The fact that the children or grandchildren of his former comrades are probably fighting against his people today has crossed his mind from time to time, he says. He knows that the people who live in Russia are not free. “But I also believe that they have a kind of dirty heart. They have very bad thoughts about us Ukrainians. So their life in a dictatorship cannot be an excuse for what they do to us.”
“My wife almost constantly cried”
When the shelling of Tetyanivka, his home, began in spring 2022, Eugenii and his wife Valentyna were at home. “Our children had already fled to Germany,” he says. They kept telling them that everything was fine. But in reality, they were very scared. “My wife almost constantly cried at first”, says Eugenii.
Then Russia bombed the famous Svyatohirsk monastery. Chaos spread throughout the village – it was very frightening. “When the planes came, it was suddenly as bright as day – in the middle of the night.” He watched the explosion from his bedroom window. “At that moment, we were already thinking about fleeing,” he says today.
But things turned out differently.
He first went there by bike to see the damage with his own eyes. “So many people from my village were there. They were crying. Children were picking up shrapnel, other people ran into their basements and took their mattresses with them.”
But the escape plans evaporated.
Getting used to the danger of war
“We had our garden, our rabbits, the bees – a lot of things we had to take care of,” says Eugenii. Here, in his village, he is at home, he knows his place. “We thought we would get used to it.” And so it was.
“Our military was uphill,” he says, pointing over his shoulder with his thumb. The three-bedroom house is on a hill, halfway up. 300, maybe 400 meters further up, a Ukrainian artillery unit had its base. The Russians were downhill, on the other side of the river. “We saw the rockets flying overhead every day.” He talks about it as if it were written somewhere in a dusty history book. Very calmly. Without fear, without tragedy in his voice. Purely informative. That’s how it was. Back then. A long time ago.
In truth, this memory was only a year ago. When he heard the whistle of the rockets, he would go outside to ask Valentyna to come in. She was mostly outside, he says. To work in the garden, look after the rabbits, feed their dog Filja. “But she always just said: ‘Let me finish this, then I’ll come in’.” They don’t have a basement or any shelter to protect themselves from artillery fire.
In the end, he says, a rocket made the decision for them.

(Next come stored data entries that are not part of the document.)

DFT results

We ran r2SCAN on trigonal Co₃Zn₂Pb in P-3m1 and found that its E_f is 0.32 eV atom⁻¹.
We ran PET-MAD-S 1.6 (machine-learned potential) on monoclinic C₄H₇BrINS₂ in Cc and found that its E_f is -0.15 eV atom⁻¹.
When trigonal Cs₂NaAlI₆ in P-3m1 is calculated with r2SCAN, the E_f is -1.46 eV atom⁻¹.
We ran PBEsol on tetragonal Ti₅Mo₄Ir in P4/mmm and found that its E_f is -0.26 eV atom⁻¹.
When HfPt2S6 in P-31m is calculated with rev-vdW-DF2, the E_f is -0.81 eV atom⁻¹.
When cubic MgHf₃C in Pm-3m is calculated with PET-MAD-S 1.6 (machine-learned potential), the E_f is -0.36 eV atom⁻¹.
When tetragonal Ca₂MgPt₄Ge₃ in P-4m2 is calculated with TM (remark: doubtful: it includes the strain energy of another functional's geometry), the E_f is -0.76 eV atom⁻¹.
We ran SevenNet-l3i5+D3(BJ) (machine-learned potential) on tetragonal LaSnO₂Br in I4mm and found that its E_f is -2.40 eV atom⁻¹.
Simulation summary

According to r²SCAN, ScCr4Al8 in I4/mmm has an intraband plasma frequency of 2.23 eV, a root mean square (RMS) electron velocity on the Fermi surface of 2.98 ×10⁵ m/s, an electrical resistivity times electron MFP of 31.5 ×10⁻¹⁶ Ω m², a ħω_p,min of 1.59 eV, a largest principal plasma frequency of 2.49 eV and a resistivity × MFP along the best axis of 25.5 ×10⁻¹⁶ Ω m².
According to r²SCAN, Ca2ZrPt3Ge4 in P-4m2 has an intraband plasma frequency of 3.59 eV, a root mean square (RMS) electron velocity on the Fermi surface of 5.11 ×10⁵ m/s, an electrical resistivity times electron MFP of 20.4 ×10⁻¹⁶ Ω m², a ħω_p,min of 1.79 eV, a largest principal plasma frequency of 4.20 eV and a resistivity × MFP along the best axis of 15.1 ×10⁻¹⁶ Ω m².
According to r²SCAN, monoclinic Mg2Pd4Au3 in C2/m has an intraband plasma frequency of 5.24 eV, a root mean square (RMS) electron velocity on the Fermi surface of 7.90 ×10⁵ m/s, an electrical resistivity times electron MFP of 14.8 ×10⁻¹⁶ Ω m², a ħω_p,min of 4.49 eV, a largest principal plasma frequency of 6.26 eV and a resistivity × MFP along the best axis of 11.0 ×10⁻¹⁶ Ω m².
According to r²SCAN, PdPt2P in Cmcm has an intraband plasma frequency of 4.77 eV, a root mean square (RMS) electron velocity on the Fermi surface of 6.55 ×10⁵ m/s, an electrical resistivity times electron MFP of 14.9 ×10⁻¹⁶ Ω m², a ħω_p,min of 3.94 eV, a largest principal plasma frequency of 5.42 eV and a resistivity × MFP along the best axis of 12.5 ×10⁻¹⁶ Ω m².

DFT results

BaSbH (P1, No. 1) (under biaxial strain of -3% in the (010) plane) was studied in DFT (PBEsol), where its a-axis lattice constant equals 5.203 Å, its cell length b equals 5.508 Å, its unit cell dimension c equals 6.344 Å, its volumetric mass density equals 5.391 g cm⁻³, its mean nearest-neighbour distance equals 2.121 Å and its shortest Sb–neighbor distance in the first coordination shell equals 2.730 Å. Ti₂GaN (P6₃/mmc, No. 194) (+1.6% strain applied along the [11̄00] axis) was studied in r2SCAN meta-GGA, where its a-axis lattice constant equals 3.031 Å, its unit cell dimension c equals 13.19 Å, its volumetric mass density equals 5.731 g cm⁻³, its mean nearest-neighbour distance equals 2.252 Å, its shortest Ti–neighbor distance in the first coordination shell equals 2.080 Å and its longest Ti–neighbour distance in the first coordination sphere equals 2.098 Å. In experiments on unstrained Ti2GaN (hexagonal, P63/mmc), a = 3.003 Å and the density is 5.73 g/cm³ (calculated from lattice parameters).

Calculations on B₅AlN₆ (R3, rhombohedral) with DFT-LDA yield a m_h* (harmonic average over directions) of 0.733 m_0. Calculations on scandium orthoaluminate (R-3, rhombohedral) with r2SCAN meta-GGA (remark: doubtful) yield a m_h* (harmonic average over directions) of 1.966 m_0.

First-principles data

Formula; Space group; Functional; Hole effective mass (harmonic mean over directions) [mₑ]
Cu2HgCl2Br2; C2; MVS; 1.648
Calculated properties

We ran PBEsol on HSE06 geometries on interstitial O (charge 0; 0.5 Å into the 4H-SiC from the interface at the C face (000-1) of 4H-SiC; nearest its centre are O at 0.0 Å, C at 1.4 Å and Si at 1.6 Å) in a stack of nitrided SiO2 on the polar faces of 4H-SiC (remark: atoms' shifts narrowly missed their lab check; one small model of the interface; a lower structure may be missing) and found that its initial-state C 1s binding energy shift due to the defect, for a single atom 1.4 Å from the defect centre is 1.04 eV, its initial-state Si 2p binding energy shift due to the defect, for a single atom 1.6 Å from the defect centre is -0.03 eV, its initial-state O 1s binding energy shift due to the defect, for a single atom 2.2 Å from the defect centre is -0.17 eV, its initial-state N 1s binding energy shift due to the defect, for a single atom 2.5 Å from the defect centre is -0.36 eV, its initial-state Si 2p binding energy shift due to the defect, for a single atom 2.5 Å from the defect centre is -0.33 eV and its initial-state N 1s binding energy shift due to the defect, for a single atom 2.6 Å from the defect centre is -0.11 eV.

First-principles data

gas-phase dissociation WCl5(OEt)⁺ → WCl4(OEt) + Cl⁺
functional: ωB97M-V//ωB97X-D3(BJ)
remark: not checked against measurements; the ion is at best metastable
energy change on dissociation at 0 K: 5.39 eV

CaIn [I4/mmm], at the r2SCAN equilibrium geometry
functional: r²SCAN + SOC + Boltzmann transport with a constant mean free path
remark: not checked against measurements
transverse ordinary magnetoresistance Δρ/ρ0 (three-axis mean, B × mean free path = 100 T·nm): 1.4 %
transverse ordinary magnetoresistance Δρ/ρ0 (three-axis mean, B × mean free path = 1000 T·nm): 34 %
orbital LMR at B × MFP = 100 T nm (mean of three axes): 0.54 %
orbital LMR at B × MFP = 1000 T nm (mean of three axes): 10 %

CO2/monoclinic ZrO2(-111) adsorption system, bare surface, 0.75 intact molecules per nm²
functional: RPBE-D3//r²SCAN+rVV10
adsorbate binding energy Eb (more negative = stronger binding): -0.51 eV

nickel interstitial in amorphous SiO2, net charge 0, mean of the cells
functional: DD-PBE0 on r²SCAN geometries
remark: not checked against measurements; a learned potential made the glass; an electronic state is unsure
migration barrier over 10 Å from the lowest-energy site: 1.29 eV

bare TiN(100) surface, reaction [C2H6N]* + Ru(dmbd)(CO)3 → [C2H6N]Ru(dmbd)(CO)2* + CO (Ru(dmbd)(CO)3 = tricarbonyl(2,3-dimethylbutadiene)ruthenium) at a full inhibitor layer of bis(dimethylamino)dimethylsilane (bound by SiMe2(NMe2)2 → SiC4H12N* + C2H6N*; 1.1 per nm²), slab cell with a surface area of 1.78 nm²
functional: rev-vdW-DF2//r²SCAN+rVV10
remark: not checked against measurements; from a constrained structure, not a true saddle; its electronic state is in doubt
ETS relative to the separated reactants: 1.31 eV
activation energy Ea referenced to the adsorbed state: 1.83 eV

aqueous ligand exchange [HfF2(H2O)6]²⁺ + F⁻ → [HfF3(H2O)5]⁺ + H2O
functional: ωB97M-V/C-PCM//B3LYP-D4 with no outer waters
remark: the same calculation in ωB97M-V/SMD missed its lab check; a structure keeps a stray imaginary mode
log10 of the complex formation constant at 25 °C: 28.7

amorphous InGaZnO_x (In/Ga/Zn molar ratio 10/1/1), O atom (bonded to 2 In and 1 Ga; 3.04 Å from the defect) at interstitial H (charge +1; as a hydroxyl; nearest metals In at 2.5 Å, In at 2.6 Å, In at 2.8 Å, In at 2.9 Å and In at 2.9 Å)
functional: r²SCAN
remark: such values missed their lab check; a learned potential made the glass; the structure isn't a minimum in HSE06; includes a lasting rearrangement of the glass
¹⁷O QCC (C_Q): 3.69 MHz
electric-field-gradient (EFG) asymmetry η: 0.57

bare AlN(10-10) surface, N atom (bonded to 2 C and Si) of intact adsorbed SiH(NMe2)3, adsorption density 1.08 nm⁻²
functional: PBEsol ΔSCF on r²SCAN+rVV10 geometries
remark: not checked against measurements; at best metastable, as a reacted form is lower
N 1s binding energy shift with respect to N bound to 2 C and one Si in gaseous tris(dimethylamino)silane: 1.30 eV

Calculated properties

With DFT-PBEsol, we obtain for ordered Ge0.75Si0.25 [P2_1/m, No. 11] (+2% biaxial strain parallel to (001)) a wavenumber of the lowest-lying optical phonon at the Brillouin zone centre (negative if imaginary) of 52.47 cm⁻¹. Calculations on LiLuO2 [I41/amd] with DFT-r2SCAN yield an average electron effective mass of 0.44 m_0. With HSE06+D3, we obtain for C3H12GaN [R3m, No. 160] (at a pressure of 6 GPa) a volume change of -24.06 %. With PET-OMAD-S (machine-learned potential), we obtain for Ga5AlP5As [P3m1, No. 156] an enthalpy of formation of -0.41 eV per atom. Calculations on CuCl (copper(I) chloride) [F-43m, No. 216] (keeping the CuBr lattice) with GFN1-xTB (tight binding) yield a compression modulus of 28 GPa. Experiment gives unstrained CuCl (zincblende, F-43m) a bulk modulus of 39.33 GPa (single crystal, adiabatic, ultrasonic pulse). Calculations on LuNi2Si3 [I4/mmm, No. 139] (keeping the ScNi2Si3 lattice) with MS1 yield an average DOS within approximately ±0.4 eV of the Fermi level of 0.432 states/eV per atom. With vdW-DF-C09, we obtain for Ti6IrBi [Pm-3] (remark: without LO-TO splitting) a maximum zone-center phonon frequency (no LO-TO splitting) of 316 cm⁻¹. With rigid-ion Morse (force field), we obtain for Ba2SnTiO6 [P4/mmm] (started as P4/mmm) a V/N of 13.4 Å^3/atom. With evGW0@r2SCAN, we obtain for MgCd2Hg2Te5 [Imm2, No. 44] (+1.5% biaxial strain parallel to (001)) a calculated minimum direct band gap of 0.973 eV. Calculations on Cd2Zn4STe2Se3 [Cm, No. 8] (-3% biaxial strain parallel to (001)) with DFT-PBEsol yield a V/N of 24.4 Å^3/atom. Calculations on ScAgSe2 [P3m1] with sX-LDA yield a calculated minimum direct band gap of 2.304 eV. With PBEsol+SOC, we obtain for InFeIr2 [Fm-3m, No. 225] a magnetization M of 1.05 Bohr magnetons per atom.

First-principles data

compound & functional & volume [Å³ per atom] \\
\hline
kappa-Hf₉Mo₄P & r2SCAN meta-GGA & 19.8 \\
We ran r2SCAN on a neutral vacant germanium site (Va_Ge) in Ag4Sc3Ge2 (space group #157) (27-atom host supercell, chemical potentials taken from the elemental phases) and found that its E_form is 2.40 eV.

1. Hf2GaN in P6_3/mmc, #194: LAK mean atomic volume 16 Å³ per atom
2. ordered MgAsS2Br0.5Cl0.5 in Cm, #8: HSE06 mean atomic volume 23 Å³ per atom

A Russian projectile was flying over their garden when it was destroyed by Ukrainian air defenses in mid-air. “The explosion was directly above us,” he says. That was the signal, the alarm bell. Now they wanted to leave.

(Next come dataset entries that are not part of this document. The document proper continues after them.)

DFT results

Compound & Space group & Case & Theory & Remark & Result \\
\hline
Ta$_{5}$Se$_{8}$ & C2/m & - & HSE12s & - & density of states within about 0.4 eV of the Fermi level 0.374 states/eV per atom \\
AcZnAsO & P4/nmm & (101) surface, 7.6 Å film & DFT (r2SCAN) & - & electron affinity 2.93 eV \\
(100) AlPt$_{2}$ScCa surface & I$\bar{4}$m2 & 10.4 Å slab & hybrid DFT (HSE06) & - & work function 3.44 eV \\
Al$_{3}$CoLa$_{3}$Si$_{2}$ & P$\bar{6}$2m & - & DFT (LDA) & doubtful: it includes the strain energy of another functional's geometry & formation energy -0.55 eV/atom \\
Gd$_{2}$Si$_{2}$O$_{7}$ & P2$_{1}$/c & neutral missing oxygen atom ($\mathrm{v_{O}}$) (site 4 of 4), cell size N$_{atoms}$ = 44 & hybrid DFT (HSE06) & - & theoretical widest gap near the Fermi level 4.101 eV; theoretical gap between filled and empty levels 4.101 eV; net spin moment of the cell 56 μB; largest spin moment on one atom 6.929 μB \\
YAlO3 & Pnma & C substituting for O (5-fold site), 1 in 24 & MACE-MPA-0 (machine-learned potential) & - & substitution energy 8.54 eV \\
NbTa$_{3}$Si$_{3}$ & Cmcm & - & DFT (r2SCAN) & - & density of states within about 0.4 eV of the Fermi level 0.503 states/eV per atom; energy of mixing from Nb4Si3 and Ta4Si3 in the I4/mmm structure 1.733 meV/atom \\
(100) SnPb$_{4}$SSe$_{4}$ surface & I4/m & 4.8 Å slab & EV93 & - & electron affinity 3.56 eV \\
Zn$_{6}$HgTe$_{7}$ & P1 & neutral missing tellurium atom ($\mathrm{v_{Te}}$) (site 2 of 7), pure-element reservoirs, 28-atom supercell & r2SCAN+D3(BJ)-ATM & - & formation energy 3.38 eV \\
Al$_{4}$Ir$_{3}$ & R$\bar{3}$m & neutral aluminum on the iridium site ($\mathrm{Al_{Ir}}$) (11-fold site), aluminum-rich, 28 atoms/cell & PET-OMat-S (machine-learned potential) & - & formation energy -0.82 eV \\
VPd & - & (001) film, about 12 Å thick, with Ni for the outermost Pd & vdW-DF-cx & - & work function 4.57 eV \\
ZrTa3C4 & I4/mmm & neutral C vacancy (next to 4 Ta and 2 Zr), 32-atom cell, from the pure elements & DFT-PBEsol & doubtful & formation energy 0.78 eV \\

First-principles data

TiV2W3N6 in Imm2 by DFT (LDA) (remark: doubtful: it includes the strain energy of another functional's geometry) -> mixing energy relative to VWN2 and TiWN2 in the Imm2 structure -1.361 meV per atom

Compound & Symmetry & System & Functional & N(E) within ~0.4 eV of E$_F$ [states/eV per atom] \\
\hline
hexagonal Ga$_2$Zn$_3$Sr & #191 & neutral Sr vacancy (VSr), 36-atom simulation cell & HSE06 & 0.279 \\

“We could have been injured or even killed too”
They fled to Turkey and hadn’t been there long when they received the news: Their house had been hit. When he heard about it, he says today, he thought: “We could have been injured or even killed too.” He is therefore glad that the explosion over their house made the decision for them. “Our lives are worth more than our house.”
Eugenii’s wife Valentyna had to move directly from Turkey to Russia to care for her sick mother. Eugenii came back home. His house now has two new walls, some new acrylic windows and a new veranda with a canopy. As for the rest, the 73-year-old wants to do it himself.
Since then, Base UA has already winterized more than five other houses in the village of Tetyanivka and fitted them with new windows. It is precisely the windows that were destroyed by the shelling, as they break due to the pressure wave from nearby explosions. Even if the house itself was not hit.